[SOLVED] Why does some Windows booloader code zero registers with `sub` instead of `xor`?

Why does some Windows booloader code zero registers with `sub` instead of `xor`?

Given considerations such as detailed in https://stackoverflow.com/a/33668295, it seems xor reg, reg is the best way to zero a register. But when I examine real-world assembly code (such as Windows bootloader code, IIRC), I see both xor reg, reg and sub reg, reg used.

Why is sub used at all for this purpose? Are there any reasons to prefer sub in some special cases? For example, does it set flags differently from xor?

Solution

Differences:

sub reg,reg is documented to set AF=0 (the BCD half-carry flag, from bit 3 to bit 4). XOR leaves AF undefined. The architectural effect is otherwise exactly identical, leaving only possible performance differences. AF almost never matters, usually only if the next instruction is aaa or something.
sub-zeroing is slower than xor-zeroing on a few CPUs (e.g. Silvermont, as pointed out in my answer you linked), but the same performance on most. And of course both have the same 2-byte size.

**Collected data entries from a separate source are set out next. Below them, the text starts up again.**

Estimates, from a fitted model

# ML-estimated band gap [electron volts]; ML-estimated highest phonon frequency [THz]; ML-estimated static dielectric constant
CsAl0.3W1.7O6 is 3.45 31.0 19
Tb4In0.25Ga0.75SbS9 is 2.16 11.7 18
Sc0.9Dy0.1Al2F9 (No. 164) is 10.06 21.2 5.1
Ba2BAs2Cl is 1.61 29.7 12
B4MoSb4 is 0.86 19.9 17
Na1.4Ca1.6CdSb2 is 0.91 6.41 18
Cs0.06Rb0.94AuCl4 is 2.36 11.1 5.2
Cd0.97Zn0.03Te (No. 216) is 1.53 4.75 10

Properties predicted by machine learning for materials that may not exist (not simulated directly)

Crystal, Method, Remark, CBO (second layer − the first layer) [eV]
"InP0.8125As0.1875/Cd0.5Zn0.5Se interface, (001) orientation, at the in-plane lattice constant of ZnTe", ML-HSE06+SOC, this method failed a lab check, 0.15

formula; theory; remark; electron barrier [eV]
Pmn21 WTe2(001) on Fd-3m Si(111), fit 4; ML-r2SCAN+rVV10 with HSE06 band edges; this method failed a lab check; 0.49
cubic Al(111)/tetragonal KN3(100); ML-r2SCAN+rVV10 with HSE06 band edges; this method failed a lab check; 1.97
cubic NbC(100)/cubic BAs(110); ML-r2SCAN+rVV10 with HSE06 band edges; this method failed a lab check; 1.45
cubic Au(100)/cubic AgCl(100); ML-r2SCAN+rVV10 with HSE06 band edges; this method failed a lab check; 1.35
TiSi2(111) [Fddd]/tetragonal Ba2OTe(001); ML-r2SCAN+rVV10 with HSE06 band edges; this method failed a lab check; 0.99
Pm-3m TmIn3(111) on Pnma SrGd2O4(001); ML-r2SCAN+rVV10 with HSE06 band edges; "this method failed a lab check; 4f levels left out"; 1.27
hexagonal WC(10-10)/cubic ScNiBi(100); ML-r2SCAN+rVV10 with HSE06 band edges; this method failed a lab check; 0.31
cubic TbMg(110)/monoclinic Al2Ge2O7(11-1); ML-r2SCAN+rVV10 with HSE06 band edges; "this method failed a lab check; 4f levels left out"; 0.57
cubic Ni(100)/monoclinic Mg3P2O8(011); ML-r2SCAN+rVV10 with HSE06 band edges; this method failed a lab check; 2.81
Fm-3m NdSb(100) on I4/mmm RbAgO(100); ML-r2SCAN+rVV10 with HSE06 band edges; "this method failed a lab check; 4f levels left out"; 0.42
rhombohedral Ni3S2(10-11)/rhombohedral SrCN2(01-12), lattice match 4; ML-r2SCAN+rVV10 with HSE06 band edges; this method failed a lab check; 2.56
TaN(10-10) [P-62m]/trigonal BaMg2As2(0001); ML-r2SCAN+rVV10 with HSE06 band edges; this method failed a lab check; 0.34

# Values estimated by a neural network for real and hypothetical materials

When amorphous hafnium zirconium aluminum oxynitride (Hf0.56Zr0.26Al0.18O1.486N0.283) is calculated with ML-r2SCAN+rVV10 (remark: a learned potential made the glass), the density ρ is 7.68 g/cm³.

Neural-network predictions for known or invented materials

| compound | symmetry | functional | elastic tensor component C12 [GPa] |
|---|---|---|---|
| Zn2TeS | P-4m2 | ML-r2SCAN+rVV10 | 26 |
| orthorhombic Y₃AsP₂O₁₂ | No. 44 | ML-r2SCAN | 57 |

| Formula | Symmetry | System | Method | Remark | Result |
|---|---|---|---|---|---|
| PtTeI2 | P21/m | (001) face | ML-r2SCAN+rVV10 | - | surface energy σ 0.17 J/m² |
| InTaO4 | C2/c | - | ML-r2SCAN meta-GGA | - | ε_inf 4.65 |
| Fm-3m Co2FeAl(111) on F-43m GaAs(111)B | - | - | ML-r2SCAN+rVV10 with HSE06 band edges | this method failed a lab check | Ec − EF at the interface 0.85 eV |
| AlSb0.9375P0.0625–In0.375Ga0.625As0.0625P0.9375 heterointerface, (001) orientation, at the in-plane lattice constant of In0.375Al0.625As | - | - | ML-HSE06 + spin-orbit coupling | this method failed a lab check | conduction-band edge of In0.375Ga0.625As0.0625P0.9375 above that of AlP0.0625Sb0.9375 -0.26 eV |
A fitted model's guesses for materials that may not exist (not calculations)

With an ML model of a dielectric-dependent hybrid+SOC, we obtain for the junction between β-Al0.75In0.5Ga0.75O3 and β-Ga2O3, coherently strained to (010)-oriented β-Al0.75Ga1.25O3 (remark: this method failed a lab check) a conduction band step from β-Al0.75In0.5Ga0.75O3 to β-Ga2O3 of 0.11 eV.

With an ML model of a dielectric-dependent hybrid+SOC, we obtain for the junction between β-(In0.125Ga0.875)2O3 and β-(Al0.375Ga0.625)2O3, coherently strained to (010)-oriented β-Al0.25In0.25Ga1.5O3 (remark: this method failed a lab check) a conduction band step from β-In0.25Ga1.75O3 to β-Al0.75Ga1.25O3 of 0.94 eV.

Calculations on NaNbO3/Sr0.5Ca0.5Hf0.25Sn0.75O3 on SrTiO3(001) with an ML model of a dielectric-dependent hybrid+SOC (remark: this method failed a lab check) yield a conduction band step from NaNbO3 to Sr0.5Ca0.5Hf0.25Sn0.75O3 of 1.79 eV.

With an ML model of a dielectric-dependent hybrid+SOC, we obtain for β-Al1.25In0.25Ga0.5O3/β-Al0.25Ga1.75O3 on β-Al0.25Ga1.75O3(010) (remark: this method failed a lab check) a conduction band step from β-Al1.25In0.25Ga0.5O3 to β-Al0.25Ga1.75O3 of -0.49 eV.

I'd guess it's just different authors of hand-written asm, some of them preferring sub probably without realizing that some CPUs only special-case xor. Except in cases where they want to guarantee clearing the AF flag, where sub might be intentional. Like perhaps initializing things and wanting a fully known state for EFLAGS before something that might use pushf.

XOR leaving AF undefined still means it will be either 0 or 1, you just don't know which. (Not like C undefined behaviour). The actual result could depend on the CPU model, the input values, or possibly even some stray bits somewhere.

In modern CPUs that recognize sub as a zeroing idiom, it will be zero so the CPU can handle xor-zeroing and sub-zeroing exactly identically, including the FLAGS result.